Revisiting Interpolation in Relevant Logics
Wesley Fussner, Andrew Tedder
TL;DR
The paper argues against the widespread belief that relevant logics lack interpolation by showing that the maximal VSP extension ${\mathcal{C}}$ of ${\mathcal{R}}$ enjoys Maehara interpolation (MIP) for deducibility, linking relevance (via VSP) to strong interpolation properties. It establishes this result through algebraic semantics: ${\mathcal{C}}$ forms a congruence-distributive variety with CEP, and, via extensibility of its finitely subdirectly irreducible members, yields AP and thus TIP, culminating in MIP and deductive interpolation.
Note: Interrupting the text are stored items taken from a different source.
Surrogate-model predictions for materials that may not exist (not simulated directly).

Formula, Theory, Remark, Threshold voltage shift [V]
a-SiO₂/a-HfO₂ (oxide layer: 75% B + 25% Al), ML-r2SCAN, a learned potential made the glass; this method failed a lab check; the HfO2 is largely crystalline, -0.107
amorphous SiO2/HfO2 with an oxide layer of 75% B and 25% Sn, ML-r2SCAN, a learned potential made the glass; this method failed a lab check; the HfO2 is largely crystalline, -0.125
a-SiO₂/a-HfO₂ (oxide layer: 50% Ta + 50% Zr), ML-r2SCAN, a learned potential made the glass; this method failed a lab check; the HfO2 is largely crystalline, -0.115
a-SiO₂/a-HfO₂ (oxide layer: 75% Ga + 25% Mo), ML-r2SCAN, a learned potential made the glass; this method failed a lab check; the HfO2 is largely crystalline, 0.092
a-SiO₂/a-HfO₂ (oxide layer: 75% P + 25% Yb), ML-r2SCAN, a learned potential made the glass; this method failed a lab check; the HfO2 is largely crystalline, -0.346
amorphous SiO2/HfO2 with an oxide layer of 50% Yb and 50% Nb, ML-r2SCAN, a learned potential made the glass; this method failed a lab check; the HfO2 is largely crystalline, -0.090
a-SiO₂/a-HfO₂ (oxide layer: 50% Te + 50% Mg), ML-r2SCAN, a learned potential made the glass; this method failed a lab check; the HfO2 is largely crystalline, -0.534
"SiO₂/HfO₂ (amorphous, dipole layer: Al oxide, cation dose: 10.9×10¹⁴/cm²)", ML-r2SCAN, a learned potential made the glass; this method failed a lab check; the HfO2 is largely crystalline, 0.200
a-SiO₂/a-HfO₂ (oxide layer: 75% Eu + 25% Gd), ML-r2SCAN, a learned potential made the glass; this method failed a lab check; the HfO2 is largely crystalline, -0.423
a-SiO₂/a-HfO₂ (oxide layer: 50% Nb + 50% Tm), ML-r2SCAN, a learned potential made the glass; this method failed a lab check; the HfO2 is largely crystalline, -0.078
a-SiO₂/a-HfO₂ (oxide layer: 75% Ta + 25% C), ML-r2SCAN, a learned potential made the glass; this method failed a lab check; the HfO2 is largely crystalline, -0.316
amorphous SiO2/HfO2 with an oxide layer of 50% Lu and 50% P, ML-r2SCAN, a learned potential made the glass; this method failed a lab check; the HfO2 is largely crystalline, -0.267
amorphous SiO2/HfO2 with an oxide layer of 75% Pb and 25% Sr, ML-r2SCAN, a learned potential made the glass; this method failed a lab check; the HfO2 is largely crystalline, -1.012
"a-SiO₂/a-HfO₂ interface with Ba–In oxide interlayer (cation ratio 50:50, total cation dose 3.6×10¹⁴ cm⁻²)", ML-r2SCAN, a learned potential made the glass; this method failed a lab check; the HfO2 is largely crystalline, -0.909
a-SiO₂/a-HfO₂ (oxide layer: 50% Ge + 50% W), ML-r2SCAN, a learned potential made the glass; this method failed a lab check; the HfO2 is largely crystalline, -0.198
a-SiO₂/a-HfO₂ (oxide layer: 75% Mg + 25% P), ML-r2SCAN, a learned potential made the glass; this method failed a lab check; the HfO2 is largely crystalline, -0.314
a-SiO₂/a-HfO₂ (oxide layer: 50% Al + 50% Mg), ML-r2SCAN, a learned potential made the glass; this method failed a lab check; the HfO2 is largely crystalline, -0.129
"SiO₂/HfO₂ (amorphous, dipole layer: Zr oxide, cation dose: 10.9×10¹⁴/cm²)", ML-r2SCAN, a learned potential made the glass; this method failed a lab check; the HfO2 is largely crystalline, -0.091
amorphous SiO2/HfO2 with an oxide layer of 50% Po and 50% Ra, ML-r2SCAN, a learned potential made the glass; this method failed a lab check; the HfO2 is largely crystalline, -1.317
amorphous SiO2/HfO2 with an oxide layer of 50% Ca and 50% Sc, ML-r2SCAN, a learned potential made the glass; this method failed a lab check; the HfO2 is largely crystalline, -0.524
amorphous SiO2/HfO2 with an oxide layer of 75% Sc and 25% Ge, ML-r2SCAN, a learned potential made the glass; this method failed a lab check; the HfO2 is largely crystalline, -0.119
"SiO₂/HfO₂ (amorphous, dipole layer: B oxide, cation dose: 3.6×10¹⁴/cm²)", ML-r2SCAN, a learned potential made the glass; this method failed a lab check; the HfO2 is largely crystalline, -0.140
a-SiO₂/a-HfO₂ (oxide layer: 75% U + 25% Nd), ML-r2SCAN, a learned potential made the glass; this method failed a lab check; the HfO2 is largely crystalline, -0.237
amorphous SiO2/HfO2 with an oxide layer of 75% Cs and 25% In, ML-r2SCAN, a learned potential made the glass; this method failed a lab check; the HfO2 is largely crystalline, -1.819
"a-SiO₂/a-HfO₂ interface with Nd–Sc oxide interlayer (cation ratio 50:50, total cation dose 3.6×10¹⁴ cm⁻²)", ML-r2SCAN, a learned potential made the glass; this method failed a lab check; the HfO2 is largely crystalline, -0.381
amorphous SiO2/HfO2 with an oxide layer of 50% Ac and 50% Al, ML-r2SCAN, a learned potential made the glass; this method failed a lab check; the HfO2 is largely crystalline, -0.337
a-SiO₂/a-HfO₂ (oxide layer: 50% Ac + 50% Pm), ML-r2SCAN, a learned potential made the glass; this method failed a lab check; the HfO2 is largely crystalline, -0.585
a-SiO₂/a-HfO₂ (oxide layer: 75% Ti + 25% Sc), ML-r2SCAN, a learned potential made the glass; this method failed a lab check; the HfO2 is largely crystalline, -0.066
"amorphous SiO2/HfO2 with an oxide layer of 50% Gd and 50% Po, at 10.9×10¹⁴ cations/cm²", ML-r2SCAN, a learned potential made the glass; this method failed a lab check; the HfO2 is largely crystalline, -0.747
a-SiO₂/a-HfO₂ (oxide layer: 75% La + 25% B), ML-r2SCAN, a learned potential made the glass; this method failed a lab check; the HfO2 is largely crystalline, -0.548
a-SiO₂/a-HfO₂ (oxide layer: 75% Tb + 25% Te), ML-r2SCAN, a learned potential made the glass; this method failed a lab check; the HfO2 is largely crystalline, -0.435
a-SiO₂/a-HfO₂ (oxide layer: 75% Rb + 25% V), ML-r2SCAN, a learned potential made the glass; this method failed a lab check; the HfO2 is largely crystalline, -1.610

The authors relate MIP to standard interpolation results and discuss how the other maximal VSP extension ${\sf M}$ lacks CEP (hence AP) and leaves the question of deductive interpolation open, highlighting nuanced interactions between relevance notions and interpolation properties. The work clarifies misunderstandings about interpolation in relevant logics and demonstrates the applicability of algebraic tools to foundational questions in logical consequence and relevance.
Abstract
There are exactly two maximal schematic extensions of the relevant logic R with the variable sharing property. We establish that one of them has a strong form of interpolation for deducibility, thereby giving an example of a well-known relevant logic with interpolation.